Others struggle to make the jump. Castlevania got its first 3D game all the way back in 1999, but is still overwhelmingly thought of as a 2D series. It even gave us one half of the name ‘Metroidvania’ that we use to describe 2D exploration-focused action games.
Ideally, a series gets great games in both form factors. Metroid, the other contributor to ‘Metroidvania’, for example. Nintendo is really good at this. Almost all of its core franchises began life as 2D games. Mario, Zelda, Metroid, Fire Emblem, Kirby, and Pokemon all started out as 2D games, before getting defining 3D entries that enabled the series to operate on parallel tracks going forward. For a publisher like Nintendo that makes home consoles and handhelds, that’s the dream.

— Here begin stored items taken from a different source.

Computed values

Formula & Case & Functional & Remark & Result \\
\hline
Si(100)-(2×1):Cl with Cl–Si–Si–Cl dimers & C atom (bonded to 3 H and N; one of 2 alike) of intact adsorbed 1,3-dimethylimidazol-2-ylidene, θ = 0.85 nm⁻² & HSE06 ΔSCF on r²SCAN+rVV10 geometries & a bond of the surface opens & E_B(C 1s) (adsorbate-free surface E_vac = 0, calibrated to one experimental line) 291.43 eV \\
monoclinic HfO2(-111) hydroxylated to 2.3 bridged and 2.3 terminal OH groups/nm² & C atom (bonded to 3 H and C) of intact adsorbed BuNH2, θ = 0.76 nm⁻² & r²SCAN ΔSCF on r²SCAN+rVV10 geometries & its lab check passed, but had no case like this & E_B(C 1s) (adsorbate-free surface E_vac = 0, calibrated to one experimental line) 290.13 eV \\
uncovered (110) face of tungsten & C atom (in C2H6N; bonded to 3 H and N; one of 2 alike) of the adsorbed product of the step Hf(NMe2)4 → Hf(NMe2)3* + NMe2*, θ = 0.88 nm⁻² & r²SCAN ΔSCF on r²SCAN+rVV10 geometries & its lab check passed, but had no case like this; the product may have lower forms & C 1s core-level binding energy (CLBE, Fermi-level reference, aligned to one measured peak) 285.36 eV \\
clean amorphous InGaZnO4 & C atom (bonded to O and W, and to O of the surface) of intact adsorbed W(CO)6, θ = 0.86 nm⁻² & PBEsol ΔSCF on r²SCAN+rVV10 geometries & its lab check passed, but had no case like this; one small patch, and a learned potential made the glass; a bond of the surface opens; less sure, as electrons probably drifted into a level that the hole pulls down & E_B(C 1s) (adsorbate-free surface E_vac = 0, calibrated to one experimental line) 293.55 eV \\
Mo(110)-(2×1) with 0.5 ML of O in threefold hollow sites & C atom (in CH3; bonded to 3 H, and to 3 Mo of the surface) of reacted InMe3 (split into CH3In (on Mo) and 2 × CH3 (on Mo)), θ = 0.89 nm⁻² & PBEsol ΔSCF on r²SCAN+rVV10 geometries & its lab check passed, but had no case like this; other products may be lower & C 1s core-level binding energy (CLBE, Fermi-level reference, aligned to one measured peak) 284.09 eV \\
β-Si3N4(0001) with 6.0 F and 6.0 NH per nm² & C atom (in CH3; bonded to 3 H, and to Si of the surface) of reacted AlMe3 (split into C2H6AlF (with F from the slab, with no bond to the surface) and CH3 (on Si)), θ = 0.67 nm⁻² & PBEsol ΔSCF on r²SCAN+rVV10 geometries & its lab check passed, but had no case like this; other products may be lower & E_B(C 1s) (adsorbate-free surface E_vac = 0, calibrated to one experimental line) 289.79 eV \\
Si0.5Ge0.5(100)-(2×1), with one H on each dimer atom & C atom (in CH3O2; bonded to 2 H and 2 O) of reacted HCOOH (turned into CH3O2 (with H from the slab, on Si)), coverage 0.82 per nm² & HSE06 ΔSCF on r²SCAN+rVV10 geometries & one random arrangement of the alloy; other products may be lower & E_B(C 1s) (adsorbate-free surface E_vac = 0, calibrated to one experimental line) 292.55 eV \\
TiN(111) with a complete O monolayer at the would-be N positions and 1/3 ML of H bound to O & C atom (in C7H18NSi, which has no bond to the surface; bonded to 3 H and Si; C-Si 1.87 Å) of reacted trimethyl(pyrrolidino)silane (turned into C7H18NSi (with H from the slab, with no bond to the surface)), θ = 1.08 nm⁻² & PBEsol ΔSCF on r²SCAN+rVV10 geometries & its lab check passed, but had no case like this; an idealized termination; other products may be lower; a charge-transfer final state, so the main line may lie higher & C 1s core-level binding energy (CLBE, Fermi-level reference, aligned to one measured peak) 286.15 eV \\
gaseous 1,3-diisopropyltriazene (Htriaz) & C atom (bonded to H, N and 2 C; C-N 1.47 Å, C-C 1.52 Å), in the isolated-molecule limit & r²SCAN ΔSCF on r²SCAN+rVV10 geometries & - & C 1s binding energy (referenced to the vacuum level, calibrated to one measured line) 290.94 eV; ΔBE(C 1s) vs. gas-phase CH4 (reference C bonded to 4 H) 0.10 eV; C 1s CLS in the initial-state approximation, relative to C bonded to 4 H in an isolated CH4 molecule 1.22 eV; C 1s final-state shift (screening part only) vs. C bonded to 4 H in CH4(g) -1.12 eV \\
NH2/NH3-terminated AlN(0001) (3:1, one adsorbate on each top Al atom) & C atom (in C5HF6O2, which has no bond to the surface; bonded to 3 F and C; one of 2 alike) of reacted hexafluoroacetylacetone (enol) (split into C5HF6O2 (with no bond to the surface) and H (on N)), θ = 1.00 nm⁻² & HSE06 ΔSCF on r²SCAN+rVV10 geometries & its lab check passed, but had no case like this; the slab has an unscreened polarization field; the slab's own field lowers the top's lines by roughly 0.55 eV against the substrate's; other products may be lower & E_B(C 1s) (adsorbate-free surface E_vac = 0, calibrated to one experimental line) 296.13 eV \\
hydroxylated α-cristobalite SiO2(101) (single silanols, 4.9 OH/nm²) & C atom (in C10H24N3W; bonded to 3 H and C; one of 6 alike) of the adsorbed product of the step O-H* + W(NtBu)2(NMe2)2 → O-W(NtBu)2(NMe2)* + HNMe2, θ = 0.61 nm⁻² & PBEsol ΔSCF on r²SCAN+rVV10 geometries & its lab check passed, but had no case like this; the product may have lower forms & E_B(C 1s) (adsorbate-free surface E_vac = 0, calibrated to one experimental line) 289.85 eV \\
gaseous triethylarsine (AsEt3) & C atom (bonded to 3 H and C; one of 3 alike), isolated molecule & RPBE ΔSCF on r²SCAN+rVV10 geometries & its lab check passed, but lacked some of these elements & C 1s binding energy (referenced to the vacuum level, calibrated to one measured line) 290.41 eV; ΔBE(C 1s) vs. gas-phase CH4 (reference C bonded to 4 H) -0.43 eV \\
bare RuAl (110) substrate & C atom (bonded to 2 H, C and Ru; one of 2 alike) of intact adsorbed tricarbonyl(2,3-dimethylbutadiene)ruthenium, θ = 1.00 nm⁻² & RPBE ΔSCF on r²SCAN+rVV10 geometries & its lab check passed, but had no case like this; at best metastable, as a reacted form is lower & C 1s core-level binding energy (CLBE, Fermi-level reference, aligned to one measured peak) 283.73 eV \\
uncovered (0001) face of cobalt & C atom (in C7H10Pt; bonded to 3 H and C) of reacted Pt(MeCp)Me3 (split into C7H10Pt (on Co) and 2 × CH3 (on Co)), θ = 1.19 nm⁻² & PBEsol ΔSCF on r²SCAN+rVV10 geometries & its lab check passed, but had no case like this; other products may be lower; the hole is probably overscreened in this small cell; a charge-transfer final state, so the main line may lie higher & C 1s core-level binding energy (CLBE, Fermi-level reference, aligned to one measured peak) 285.18 eV \\
bare MgO(100) & C atom (bonded to H and 2 O, and to O of the surface) of intact adsorbed HCOOH, coverage 0.71 per nm² & PBEsol ΔSCF on r²SCAN+rVV10 geometries & at best metastable, as a reacted form is lower & E_B(C 1s) (adsorbate-free surface E_vac = 0, calibrated to one experimental line) 293.12 eV \\
gaseous (allyl)(cyclopentadienyl)palladium (PdCp(allyl)) & C atom (bonded to 2 H, C and Pd; one of 2 alike), in the isolated-molecule limit & PBEsol ΔSCF on r²SCAN+rVV10 geometries & its lab check passed, but lacked some of these elements & C 1s binding energy (referenced to the vacuum level, calibrated to one measured line) 290.06 eV; ΔBE(C 1s) vs. gas-phase CH4 (reference C bonded to 4 H) -0.78 eV \\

Big new 3D entries to play on your TV, and smaller 2D games to play on the go.
Pokemon has, historically, been the exception. Until the Switch blurred the lines, its big mainline releases were always the portable ones.
What Makes A Sequel A Sequel?
At its core, a sequel is primarily trying to do one thing: take something familiar and make it feel new again. There are plenty of ways to do that. Super Smash Bros. Melee added new characters and stages. Half-Life 2 radically expanded the physics and storytelling techniques of the original. The Witcher 3 went open-world. In recent years, adding a second playable character whose story interweaves with a protagonist from previous games (The Last of Us Part 2, God of War Ragnarok, Spider-Man 2, Ratchet & Clank: Rift Apart) has been a popular approach for Sony.
But the most fundamental change a sequel can make is adding another dimension. The gameplay of Metroid Prime, for example, isn’t all that different from Super Metroid. You explore an interconnected world, finding new tools and weapons that allow you to access previously inaccessible areas. Yet, experiencing the world in first-person radically alters how it feels. I love both 2D and 3D games, but if you really care about ‘immersion’, playing a 3D game tends to accomplish it more successfully. In first-person, you literally see what the character sees, which gets you much closer to feeling what they feel.
The 2D Super Mario games had beach levels, but nothing made me feel like I was at the beach quite like Super Mario Sunshine. Among Us 3D has the same potential. Even if the gameplay doesn’t change one bit, seeing these familiar locations with an added dimension is a tried and true recipe for sequel success.